It's been a pretty good New Year's holiday, considering I'm still intermittently clocking a hundred point something fever, and if I cough one more time I'm afraid the top of my head will come off. But at least I don't feel like my skin is icy-hot anymore, or that I'm going to need a double hip replacement before the day is out. And my sense of taste is coming back, though that can be a mixed blessing with the stuff that's being manufactured in my head and chest. Hopefully, I'm also making a little more sense. The weekend is a bit of a blur, but I would be willing to bet that little of what I said was worth writing down.
Once again faced with the biennial 1500 mile Christmas tour, Biscuit and I decided that longer stays weren't going to make the drive any shorter, so we scheduled two nights at each homestead for a total of five days away. It ended up being only four.
All went pretty much as expected at Biscuit's parents' house. Many treats and goodies were eaten, relatives' health issues discussed, Christmas Eve candlelight service was attended, and the latest project presented for consideration. Biscuit's father is a tinkerer on a scale which typically only mad scientists approach, and a visit to the shop out back is a high point of every visit. It was sometime Monday afternoon when the weather entered my consciousness.
I had checked the forecast around 700 times before we left, because I'm a middle-aged man and that's what we do. Apart from some possible light showers on our Christmas Day drive from Biscuit's homestead to my mother's house, it seemed like clear sailing, and even a little milder than usual. But by Christmas Eve, a monster storm had appeared from nowhere and was predicted to cross our path the next day*. Luckily, it looked like we would be driving well ahead of the storm, and safely at my mother's before we saw more than cold drizzle, whatever was going to happen.
Well, "whatever" turned out to be the largest snowfall since I was in elementary school**, over a foundation of a daylong rain and an inch or so of ice. We arrived at my mother's in plenty of time for Christmas dinner, since they were predictably two hours late (and losing ground) on preparations when we arrived at mealtime. We had a lovely meal, my mother gave her annual tearful speech on how special it was to have the whole family together, and everyone got home (just barely) before the roads became impassable.
Little Rock is a city of steep hills and many trees. On Boxing Day morning it was also a city largely without electricity, nine inches of snow and ice on the streets, and exactly four snow plows. Since only one of my siblings had electricity (and heat), and since his house has four fewer than the six bedrooms required to put up the family, we decided that home was the better part of valor, arranged for my brother to fetch my mother, and we set off for our own blessedly electrified house. We had to shovel our way out of my mother's cul de sac, but after that we had no real problems getting home.
We observed another tradition of this trip, which is that one of us bring home a cold or the flu. This year was my turn. Probably because I dared to enter a church. I started to feel that nagging rawness at the back of my throat on the drive home on Wednesday, and by Thursday night I was feverish and unable to sleep.

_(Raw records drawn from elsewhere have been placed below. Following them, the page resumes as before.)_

Simulation summary

Experimentally, MgZn2O3 (alloy, P63mc) has a band gap of 3.99 eV (film, optical transmission). Calculations on rhombohedral MgZn2O3 in R3, rhombohedral (pressurized to 5 GPa) with HSE06@PBE yield a calculated E_g (direct) of 3.429 eV. With GW (G0W0@PBEsol), we obtain for orthorhombic ordered Sn0.5Si0.5O2 in Cmmm, orthorhombic (+2% (001) biaxial strain) a calculated E_g (direct) of 3.789 eV. Experimentally, SnS2 (CdI2 type, P-3m1) has a smallest direct gap of 2.88 eV (single crystal, forbidden direct transitions, optical absorption). Calculations on tetragonal SnS2 in I-42d, tetragonal with PBE+D3(BJ) yield a calculated E_g (direct) of 1.636 eV. Experiment gives unstrained SiC (3C, F-43m) a smallest direct gap of 6.0 eV (298 K). With HSE06@PBE, we obtain for wurtzite SiC ((0001)-plane biaxial strain: +2%, cell clamped out of plane) a calculated E_g (direct) of 4.804 eV. Calculations on monoclinic ordered AlP0.5As0.5 in Cm, monoclinic (pressurized to 1.5 GPa) with PBEsol yield a calculated E_g (direct) of 1.577 eV. Calculations on trigonal YAl2N3 in P-3m1, trigonal with HSE06 yield a calculated E_g (direct) of 2.595 eV. Calculations on monoclinic ordered Ge1.5Si1.5N4 in Cc, monoclinic (+1.5% (001) biaxial strain) with HSE06@PBE yield a calculated E_g (direct) of 4.266 eV. Calculations on monoclinic InSc3O6 in Cm, monoclinic (+3.6% (010) biaxial strain) with r2SCAN0 yield a calculated E_g (direct) of 5.958 eV. With HSE06@PBE, we obtain for SnGeO4 in Cmmm a calculated E_g (direct) of 2.368 eV. Calculations on monoclinic AsAl2BN4 in Pm, monoclinic (+0.75% (001) biaxial strain) with PBE yield a calculated E_g (direct) of 2.353 eV. Measurements on GeO2 (rutile, P42/mnm) find a band gap of 4.68 eV (10 K, optical absorption). With PBE, we obtain for alpha-cristobalite GeO2 a calculated E_g (direct) of 2.876 eV. Calculations on orthorhombic ordered Ba0.5Ca0.5TiO3 in Imm2, orthorhombic with HSE06 yield a calculated E_g (direct) of 3.797 eV.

Computed values

crystal, symmetry, functional, computed energy gap [eV]
Co4Ta2O9, P-3c1, hybrid DFT (HSE06), 3.91
Y2Co3CuGe4, P-4m2, hybrid DFT (HSE06), 0.00
RbH2BrF8, C2/m, hybrid DFT (HSE06), 5.06
Rb6MgS4, P63mc, hybrid DFT (HSE06), 2.94
CoVO3, P-1, r²SCAN+U, 1.35
MgIrO4, Pnc2, hybrid DFT (HSE06), 0.64
FrBe2(BO3)F2, R32, DFT (r2SCAN), 6.18
PtC10N2H10Cl2, P-1, hybrid DFT (HSE06), 3.62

Computed values

At the r2SCAN level, an In atom (bonded to 6 O; 3.92 Å from the defect) at an O vacancy holding one H (charge +1; as H on metal; the missing O was bonded to 3 In and 1 Zn; nearest metals Zn at 1.9 Å, In at 2.1 Å, In at 2.2 Å, In at 2.4 Å and In at 3.6 Å) in amorphous In-Ga-Zn oxide (In:Ga:Zn = 4:1:1) (remark: such values missed their lab check, which had only other elements; a learned potential made the glass) shows a quadrupole coupling C_Q of ¹¹⁵In of 146 MHz and a field-gradient asymmetry η of 0.78.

I've spent most of the last week tossing and turning on various horizontal surfaces around the house, coughing, and browsing for things on the Internet that I immediately forget having seen. But one or two things have managed to stick in my frying brain.
The diversity of New Year's traditions listed by my FB friends over the last couple of days reminded me that the American Culture many of us were raised to believe in is a myth, or at least a subculture made up of a dwindling -- if influential -- minority. Television would have us believe that we all party hearty on the Eve, and then watch football and make resolutions all the next day. I know millions of people do that -- I have been one on occasion -- but it may not be as common as some people at Disney or NewsCorp would have us think. I know a lot of people with different ideas on how to commemorate the turning of the year. Many African Americans pile into churches on New Year's Eve to hear the Emancipation Proclamation read aloud -- a tradition considerably older than college bowl games. Most Southerners that I know share the tradition of eating black-eyed peas for luck on New Year's Day, but the details of the meal vary widely from region to region, and even family to family. (We had black-eyed pea hummus (my first attempt), coleslaw with Greek salad dressing, and Mediterranean pork tenderloin.***)

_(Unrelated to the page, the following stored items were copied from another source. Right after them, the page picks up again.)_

Calculated properties

MgGaAlO4 (P4122) was studied in r²SCAN, where its ΔE_f equals -2.84 eV per atom.

Within PBEsol, Rh2TiGa (P4/mmm, tetragonal) is found to have a ΔE_f of -0.80 eV per atom.

Within PBEsol, Hf3V2N6 (R-3m, rhombohedral) is found to have a ΔE_f of -1.50 eV per atom.

Within r²SCAN, BaSr2(O2)3 (P-1) is found to have a ΔE_f of -2.08 eV per atom.

HfTa2B2C2 (P-6m2) was studied in PBEsol, where its ΔE_f equals -0.83 eV per atom.

Within r²SCAN, Ta3NbC3P2 (P2/m) is found to have a ΔE_f of -0.62 eV per atom.

Within r²SCAN+rVV10, CdInPSe (R3m, rhombohedral) is found to have a ΔE_f of -0.52 eV per atom.

Ir2BeSi (P4/mmm, tetragonal) was studied in PBEsol, where its ΔE_f equals -0.63 eV per atom.

Na2Ba3Ca5B6N12 (P-1, triclinic) was studied in r²SCAN, where its ΔE_f equals -1.25 eV per atom.

Ca3YSc8O16 (Pm, monoclinic) was studied in r²SCAN, where its ΔE_f equals -3.67 eV per atom.

Within r²SCAN+rVV10, Cs2PbC14Bi6 (P-3) is found to have a ΔE_f of 0.00 eV per atom.

Ca4Rh3Cu3Ga2 (R-3m) was studied in r²SCAN, where its ΔE_f equals -0.43 eV per atom.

Computed values

AgAuZnCl4 [I-4] by PET-OMAD-S (machine-learned potential) → highest Gamma-point phonon wavenumber of the calculated cell 278.7 cm-1
wurtzite boron monophosphide, [11-20] axis strained uniaxially by +3% by GGA-PBEsol → softest optical mode frequency at q = 0 (negative if unstable) 206.4 cm-1, directionally averaged lattice thermal conductivity κ_L at 300 K 356.2 W/(m·K), κ_lat ⊥ c at 300 K 371.0 W/(m·K), lattice contribution to the c-axis thermal conductivity at 300 K 326.8 W/(m·K), average lattice thermal conductivity of the isotopically pure crystal at 300 K 384.4 W/(m·K) [experiment: unstrained BP (F-43m): thermal conductivity = 490 W/(m K), thermal conductivity = 350 W/(m K) (300 K)]
ordered Sn0.25Ge0.75S0.25Se0.75 [R3m] by MS0 → V/N 23.0 Å3/atom
ordered Ba0.75Sr0.25Cl2 [Pm-3m] by PET-MAD-S 1.6 (machine-learned potential) → V/N 31.8 Å3/atom
Ti6HfAl [P-6m2], +0.5% biaxial strain in the (0001) plane by GGA-PBEsol → V/N 17.3 Å3/atom
PtSTe [F-43m] by LAK → calculated minimum vertical band gap 1.094 eV
HfMoWO8 [P3m1] by SevenNet-l3i5+D3(BJ) (machine-learned potential) → highest Gamma-point phonon wavenumber of the calculated cell 992.4 cm-1
3R-moly disulfide, under biaxial strain of -2.4% in the (0001) plane by B1WC → calculated electronic band gap 1.76 eV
compound	symmetry	case	lab value	functional	remark	highest zone-center phonon frequency [cm⁻¹]
B1 LaS	-	-	-	GGA-PBEsol	without LO-TO splitting	268
Mn3FeSb4	No. 10	-	-	SevenNet-l3i5 (machine-learned potential)	without LO-TO splitting	200
AlBAs2	No. 160	uniaxial strain ε = +3% along [0001]	-	PET-OMAD-S (machine-learned potential)	without LO-TO splitting	594
Sn3Ge5	No. 156	2 GPa	-	GGA-PBE	without LO-TO splitting	269
KGeI2Br	No. 123	-	-	GGA-PBEsol	without LO-TO splitting	77
GaS	-	two-dimensional crystal, strained +2.4% along both in-plane axes	-	RPBE	without LO-TO splitting	332
rock-salt LaAs	-	-	-	GGA-PBE	without LO-TO splitting	121
4H-Ge	-	[1-100], [11-20] shear strain component = +5.4%	unstrained Ge (diamond type, Fd-3m): highest zone-centre phonon 301 cm⁻¹ (Raman scattering)	GGA-PBE	without LO-TO splitting	278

Task: estimate the DFT (PBEsol) result for the (100) Rb2NiAs2 surface (space group Cmcm, No. 63) (film 13.5 angstroms in thickness).
Answer: WF 2.35 eV

Task: estimate the r2SCAN meta-GGA result for the (100) Cs2CuBrCl6 surface (space group I4/mmm, No. 139) (film 11.2 angstroms in thickness).
Answer: ⟨d_NN⟩ 2.547 Å, film thickness t from the outermost nuclear positions 10.63 Å and shortest interatomic distance d_min 2.181 Å

Q: What does HSE06 hybrid DFT give for a Tl-for-Hg substitution (Tl_Hg) (site 1 of 3) in Cd2Hg5Te7 (space group I-4m2, No. 119) (site fraction 1/10) (remark: doubtful)?
A: The substitution energy is 0.63 eV.

Q: What does DFT (PBEsol) give for a neutral Y interstitial in Y3PtAuAgIn3 (space group P3) (27-atom cell)?
A: The DOS near E_F (about ±0.4 eV) is 0.452 states/eV per atom.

Task: estimate the HSE06 result for Sr9Bi2Te6 [P-31m].
Answer: calculated minimum vertical gap between the valence and conduction bands 1.34 eV and calculated E$_g$^SOC 0.64 eV

Task: estimate the r²SCAN+rVV10, with faces that a learned potential relaxed and DFT didn't result for NaGa3Te5 [P213].
Answer: 5 nm particle formation energy from slabs optimized with a machine learning potential rather than DFT -0.444 eV per atom

Task: estimate the HSE06 result for Ni$_8$OSe$_{15}$ [Cm, no. 8].
Answer: calculated E$_{gap}$ 1.2 eV

Task: estimate the r2SCAN result for Ni2GeTe [P3m1].
Answer: compression modulus 46 GPa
First-principles data

silver aluminium oxide (AgAlO2) in Pna21, Ca_Ag, 1 out of 8
functional: PBEsol
computed widest gap in the density of states around EF: 0.758 eV
computed electronic gap between occupied and empty levels: 0.000 eV
measured: undoped AgAlO2 (Pna21): band gap 2.95 eV (powder)

Ag4Al2CoMnS8 in C2
functional: r2SCAN
magnetic moment: 0.4 μB per atom

AlCuPt2 in P4/mmm, Ge_Cu, 1 out of 8
functional: r²SCAN+D3(BJ)-ATM
substitution energy E_sub: 0.5 eV

Zr2IrPtGaAl in Amm2
functional: PET-OMAD-S (machine-learned potential)
volume: 17 A^3/atom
Calculations on a (110) slab of orthorhombic NiPt₃ [Pmmm, #47] (6.6 Å film) with r²SCAN yield a work function φ of 5.39 eV.
With GGA-PBEsol, we obtain for a neutral La-on-Cu antisite in MgLaCu2Ga2 [C2/m] (24-atom cell) (remark: doubtful: it relaxed to a cell whose proportions differ from the given one's by over 8%) an average DOS within approximately ±0.4 eV of the Fermi level of 0.490 states/eV per atom.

Simulation summary

| Crystal | Space group | Method | Result |
|---|---|---|---|
| monoclinic NaSrCd2GeBi | P2_1/m, no. 11 | r²SCAN+rVV10 | total magnetic moment per atom 0.00 Bohr magnetons per atom |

I'm not really sure what I'm trying to say here, except that when I was a kid we heard a lot about America as the melting pot of different cultures and traditions. We celebrated the diversity of our origins, but assumed that all of the pieces would merge into some homogeneous American fondue. A great many people still believe in this vision, and more than a few of them think we have enough different flavors already. In truth, I think the United States is more of a stew pot. The flavors blend, but individual chunks remain. It's the partial blending that gives the dish its richness. Damn, now I want stew.
In any case, Happy New Year Internet Friends, however you celebrate. And whatever your hopes and dreams may be for this year, I hope enough of them come true to make this your best year yet.
* I'm not sure when was the last time I saw local television weather-casters so confused by a storm. They had essentially predicted somewhere between zero and ten inches of snow for Biscuit's parents, with the promise that they would have a better idea "tomorrow", which was of course the day the storm arrived.
** When we still didn't know what the Moon was made of.
*** In Southern Louisiana the tradition tends to go black-eyed peas for luck, cabbage for money, and pork for good health.